Senior Site Reliability Engineer

6 months ago


Hyderabad, India Microsoft Full time

Overview

Do you have a passion for high scale services and working with some of Microsoft’s most critical cloud capabilities? We’re looking for a Senior Site Relability Engineer with the right mix of software development, Cloud experience and passion for quality to envision, design, and deliver solutions for Microsoft's cloud Infrastructure.

Microsoft’s mission is to empower every person and every organization on the planet to achieve more. As employees we come together with a growth mindset, innovate to empower others and collaborate to realize our shared goals. Each day we build on our values of respect, integrity, and accountability to create a culture of inclusion where everyone can thrive at work and beyond.

In alignment with our Microsoft values, we are committed to cultivating an inclusive work environment for all employees to positively impact our culture every day.Are you looking to be at the forefront of Microsoft’s cloud computing transformation? Are you looking to work in an agile environment that ships frequently while maintaining a focus on long-term bets? Do you want to work with state of the art distributed systems that deal with near real time detections on petabyte scale telemetry using Machine Learning and traditional software to deliver on Cloud Availability and Safety goals. Do you want to make an impact in a team of talented engineers delivering world class Software solutions?

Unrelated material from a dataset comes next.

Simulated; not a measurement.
{"material": "amorphous Si₈₈Ge₇B₅ oxide", "family": "silicate glasses and oxynitrides", "design": {"base": "Si", "second": "B", "second_percent": 5, "third": "Ge", "third_percent": 7, "fourth": null, "fourth_percent": 0, "nitrogen": 0}, "nominal_atomic_percent": {"B": 1.68, "Ge": 2.35, "O": 66.39, "Si": 29.58}, "method": "One cell of this glass, which learned potentials quenched from the melt and DFT then relaxed. One cell's values scatter about the glass's. Springs kept the hot anions from pairing. So fast a quench leaves more disorder than a real glass has, and the composition may really crystallise or unmix. VASP then calculated the cells in r²SCAN+rVV10 at one k-point, without spin. A cell counts as relaxed if no force is over 0.15 eV/Å. A learned potential proposes how the ions follow a strain or a field, and directions in which it slides are pinned. That can leave one cell's modulus a fifth too high. The moduli are Voigt's averages, an upper bound. Neighbours are counted within 1.32 times the cation's usual distance to its three nearest anions, and their means are over the cations. The mean bond length averages each kind of bond's median. The formation energy is from the elements' crystals and molecules, whose runs had their own cutoff and k-meshes, with no correction. The electrons' responses are plain r²SCAN's. The spectrum is of independent electrons on a finer mesh, with the empty bands raised by HSE06's shift. Tauc's line is fitted where α is 30,000 to 200,000 per cm, and no gap is given where it ends well below the cells' lowest transitions. The index is at 633 nm, from ε∞ in a finite field, with that spectrum's dispersion.", "check_against_measurements": {"summary": "Against measurements on dense films and bulk glasses of oxides and oxynitrides, this method's mean error, and its root-mean-square error in a change, were: density 1% low and 5% (45 cases); Young's modulus 18% low and 21% (29 cases); index 1% high and 3% (34 cases); dielectric constant κ 3% low and 37% (76 cases); Tauc gap 13% low and 23% (31 cases, and 1 with no value). Over amorphous materials of all sorts, they were 1% high and 2% for 50 bond lengths, and 1% high and 13% for 53 coordination numbers. No formation energy or thermal conductivity was compared.", "properties": {"density": {"bar": "met", "least_change_taken_as_resolved": "12%"}, "Young's modulus": {"bar": "missed, with an error in a change of 21% (23% among films), against a bar of 11% and 64% for predicting no change", "least_change_taken_as_resolved": "26%"}, "refractive index": {"bar": "missed, with an error in a change of 4.1% among films, against a bar of 3.5% and 19% for predicting no change", "least_change_taken_as_resolved": "7%"}, "dielectric constant κ": {"bar": "missed, with an error in a change of 37% (45% among films), against a bar of 15% and 90% for predicting no change", "least_change_taken_as_resolved": "57%"}, "Tauc gap": {"bar": "missed, with an error in a change of 23%, against a bar of 9% and 39% for predicting no change", "least_change_taken_as_resolved": "26%"}, "mean bond length": {"bar": "missed, with an error in a change of 2.7% among films, against a bar of 2% and 22% for predicting no change", "least_change_taken_as_resolved": "4%"}, "mean coordination number": {"bar": "missed, with an error in a change of 13% (15% among films), against a bar of 10% and 69% for predicting no change", "least_change_taken_as_resolved": "17%"}}}, "atoms_in_the_cell": {"B": 2, "Ge": 2, "O": 67, "Si": 30}, "density_g_per_cm3": 2.412, "youngs_modulus_gpa": 65.563, "mean_coordination": 3.941, "mean_bond_length_angstrom": 1.616, "formation_energy_ev_per_atom": -2.885, "static_dielectric_constant": 4.015, "refractive_index": 1.494, "tauc_gap_ev": 6.575, "bulk_modulus_gpa": 48.612, "shear_modulus_gpa": 25.707, "electronic_dielectric_constant": 2.209, "hse06_gap_between_levels_at_gamma_ev": 6.849, "failures": [], "structure_from_the_learned_potential": {"cubic_cell_side_angstrom": 11.289, "positions_angstrom": {"B": [[3.961, 8.154, 1.724], [3.85, 8.086, 5.311]], "Ge": [[8.384, 3.419, 2.243], [9.887, 4.882, 4.364]], "O": [[5.144, 8.082, 4.881], [4.634, 4.31, 2.431], [0.397, 0.579, 6.722], [3.788, 2.037, 1.09], [3.951, 6.909, 2.321], [5.397, 2.594, 10.486], [1.967, 2.604, 7.289], [1.072, 3.497, 9.502], [8.492, 4.642, 1.027], [9.973, 2.406, 8.864], [0.576, 0.804, 9.406], [7.088, 8.789, 3.322], [3.507, 7.159, 6.269], [0.76, 9.792, 3.084], [2.224, 10.68, 8.131], [10.928, 8.624, 0.923], [6.843, 2.626, 2.246], [3.083, 9.297, 10.09], [10.692, 6.344, 3.847], [10.812, 2.286, 0.001], [0.953, 7.012, 5.961], [1.614, 7.364, 3.353], [10.743, 7.766, 9.616], [1.387, 2.226, 4.856], [8.555, 0.799, 0.114], [7.056, 0.249, 9.361], [3.898, 6.781, 10.034], [6.951, 0.044, 2.828], [8.4, 7.206, 0.026], [10.718, 3.001, 6.45], [7.695, 7.244, 5.293], [10.99, 3.705, 3.627], [8.657, 5.042, 9.784], [3.547, 0.612, 10.243], [5.821, 0.374, 0.37], [8.246, 3.659, 7.505], [9.485, 2.067, 2.185], [4.772, 1.831, 3.434], [7.689, 6.211, 7.671], [1.683, 4.992, 4.542], [6.187, 4.417, 8.832], [2.001, 7.672, 8.36], [4.793, 10.569, 8.431], [4.789, 8.379, 0.669], [3.138, 9.145, 2.159], [6.318, 7.72, 9.951], [8.388, 4.301, 3.751], [6.606, 11.189, 6.756], [10.884, 11.272, 1.208], [10.869, 9.921, 8.192], [9.669, 7.83, 7.083], [9.345, 9.869, 2.67], [7.49, 9.706, 0.035], [8.323, 10.63, 4.916], [5.463, 1.9, 8.004], [5.658, 5.92, 0.61], [9.53, 5.427, 5.987], [6.257, 6.274, 3.262], [1.573, 7.333, 11.002], [7.031, 1.664, 4.81], [2.929, 9.004, 4.791], [10.603, 6.007, 0.203], [8.826, 1.248, 6.719], [2.039, 5.226, 7.598], [3.687, 3.712, 8.885], [8.527, 8.905, 9.132], [2.358, 3.169, 2.779]], "Si": [[5.975, 0.351, 8.157], [4.625, 1.367, 11.202], [8.655, 6.712, 6.475], [7.717, 8.383, 10.427], [0.016, 2.28, 9.765], [1.292, 3.536, 3.916], [9.926, 1.24, 0.866], [9.426, 2.588, 7.371], [2.188, 3.801, 8.343], [9.021, 5.696, 11.225], [11.255, 7.457, 11.125], [5.186, 7.159, 10.943], [7.936, 10.154, 3.408], [7.706, 4.824, 8.487], [2.096, 8.896, 3.38], [6.53, 7.569, 4.219], [2.13, 6.745, 7.047], [0.671, 11.102, 8.124], [6.377, 1.502, 3.328], [7.235, 11.266, 10.956], [0.915, 6.436, 4.438], [10.815, 9.85, 1.993], [5.19, 3.163, 9.001], [9.976, 8.609, 8.472], [3.399, 10.627, 9.24], [2.622, 7.769, 9.849], [7.713, 0.556, 5.791], [0.789, 2.086, 6.323], [5.147, 5.805, 2.166], [3.914, 2.854, 2.465]]}}, "structure_relaxed_by_dft": {"cubic_cell_side_angstrom": 11.274, "positions_angstrom": {"B": [[3.962, 8.139, 1.716], [3.857, 8.069, 5.297]], "Ge": [[8.373, 3.397, 2.262], [9.867, 4.879, 4.373]], "O": [[5.151, 8.054, 4.867], [4.633, 4.296, 2.438], [0.381, 0.584, 6.718], [3.775, 2.032, 1.088], [3.958, 6.895, 2.319], [5.394, 2.596, 10.48], [1.941, 2.609, 7.275], [1.069, 3.512, 9.499], [8.484, 4.627, 1.05], [9.966, 2.415, 8.846], [0.579, 0.821, 9.405], [7.094, 8.764, 3.308], [3.501, 7.142, 6.253], [0.761, 9.788, 3.076], [2.224, 10.681, 8.117], [10.922, 8.611, 0.917], [6.828, 2.61, 2.239], [3.078, 9.291, 10.081], [10.656, 6.352, 3.839], [10.781, 2.306, 0.012], [0.94, 7.02, 5.953], [1.609, 7.359, 3.346], [10.734, 7.734, 9.603], [1.364, 2.224, 4.831], [8.54, 0.804, 0.118], [7.056, 0.238, 9.351], [3.899, 6.771, 9.994], [6.929, 0.03, 2.822], [8.389, 7.191, 0.045], [10.69, 3.013, 6.423], [7.699, 7.228, 5.283], [10.959, 3.715, 3.586], [8.647, 5.029, 9.786], [3.54, 0.625, 10.219], [5.807, 0.368, 0.37], [8.226, 3.664, 7.499], [9.469, 2.034, 2.21], [4.755, 1.817, 3.431], [7.695, 6.223, 7.68], [1.647, 4.987, 4.546], [6.174, 4.427, 8.832], [1.994, 7.677, 8.344], [4.792, 10.551, 8.423], [4.787, 8.356, 0.653], [3.137, 9.13, 2.148], [6.321, 7.704, 9.93], [8.366, 4.276, 3.776], [6.606, 11.161, 6.745], [10.882, 11.258, 1.181], [10.863, 9.918, 8.215], [9.663, 7.848, 7.073], [9.338, 9.866, 2.647], [7.478, 9.69, 0.054], [8.325, 10.611, 4.9], [5.475, 1.898, 8.001], [5.648, 5.896, 0.596], [9.537, 5.43, 6.002], [6.269, 6.254, 3.244], [1.584, 7.318, 10.988], [7.027, 1.655, 4.8], [2.938, 8.994, 4.781], [10.598, 5.987, 0.214], [8.815, 1.248, 6.712], [2.022, 5.228, 7.589], [3.68, 3.696, 8.862], [8.53, 8.9, 9.143], [2.35, 3.18, 2.768]], "Si": [[5.977, 0.344, 8.145], [4.617, 1.368, 11.189], [8.656, 6.718, 6.476], [7.711, 8.369, 10.429], [0.012, 2.296, 9.764], [1.272, 3.537, 3.893], [9.913, 1.239, 0.87], [9.406, 2.596, 7.358], [2.179, 3.804, 8.33], [9.013, 5.679, 11.23], [11.25, 7.436, 11.115], [5.183, 7.135, 10.911], [7.931, 10.135, 3.392], [7.694, 4.83, 8.487], [2.097, 8.894, 3.376], [6.536, 7.547, 4.205], [2.122, 6.745, 7.034], [0.67, 11.102, 8.122], [6.358, 1.487, 3.324], [7.226, 11.249, 10.948], [0.895, 6.441, 4.431], [10.81, 9.843, 1.977], [5.188, 3.164, 8.993], [9.972, 8.602, 8.473], [3.396, 10.618, 9.228], [2.622, 7.762, 9.83], [7.711, 0.547, 5.78], [0.771, 2.087, 6.302], [5.15, 5.785, 2.158], [3.903, 2.846, 2.463]]}}, "run_times": ["melt and quench on the learned potential PET-MAD-S 1.6 (with VASP's single points, to correct its pressure), 6 runs (99 to 101 atoms): 3,677 to 11,070 s each on 4 vCPUs (AMD EPYC, Intel Xeon).", "r²SCAN+rVV10 relaxation in VASP, 6 runs (99 to 101 atoms): 489 to 1,337 s each on 16 vCPUs (AMD EPYC, Intel Xeon).", "r²SCAN response to a field in VASP, 4 runs (101 atoms): 788 to 1,853 s each on 16 vCPUs (AMD EPYC, Intel Xeon).", "r²SCAN response to a field in VASP (again, by damped steps, as the Born charges had missed their sum rule), 2 runs (101 atoms): 1,474 to 2,873 s each on 16 vCPUs (AMD EPYC, Intel Xeon).", "r²SCAN+rVV10 force constants in VASP, 4 runs (101 atoms): 896 to 1,240 s each on 16 vCPUs (AMD EPYC, Intel Xeon).", "r²SCAN+rVV10 elastic constants in VASP, 6 runs (99 to 101 atoms): 1,725 to 2,949 s each on 16 vCPUs (AMD EPYC, Intel Xeon).", "HSE06 levels in VASP, 4 runs (101 atoms): 123 to 200 s each on 16 vCPUs (AMD EPYC).", "r²SCAN optical spectrum in VASP, 4 runs (101 atoms): 361 to 1,042 s each on 16 vCPUs (AMD EPYC, Intel Xeon)."]}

Microsoft Cloud Operations & Innovation (CO+I) is the engine that powers Microsoft cloud services through the operation of our unified global datacenters enabling ~30% of Microsoft revenue through Commercial Cloud ($38 billion in FY20 Q1). The Cloud Infrastructure Health team in CO+IE is focused on improving Cusomer Availability, Data center Safety, Capacity and helping optimize the utilization of Datacenter resources using telemetry and Insights. Our systems analyze petabyte scale telemetry data from Datacenter critical environments and secondary signals in near real time and offline that enable timesensitive insights directly impacting Cloud Operations.Our team is looking for an experienced, competent, and motivated Senior SRE . The Site Reliability Engineering (SRE) team provides leadership, direction and accountability for application architecture, system design, and end-to-end implementation. As a Site Reliability Engineer you will identify and deliver software improvements using your expertise in software development, complexity analysis, and scalable system design. Collaboration skills will be required to work closely with other engineering teams to ensure services/systems are highly stable and performant, meeting the expectations of our customers and users.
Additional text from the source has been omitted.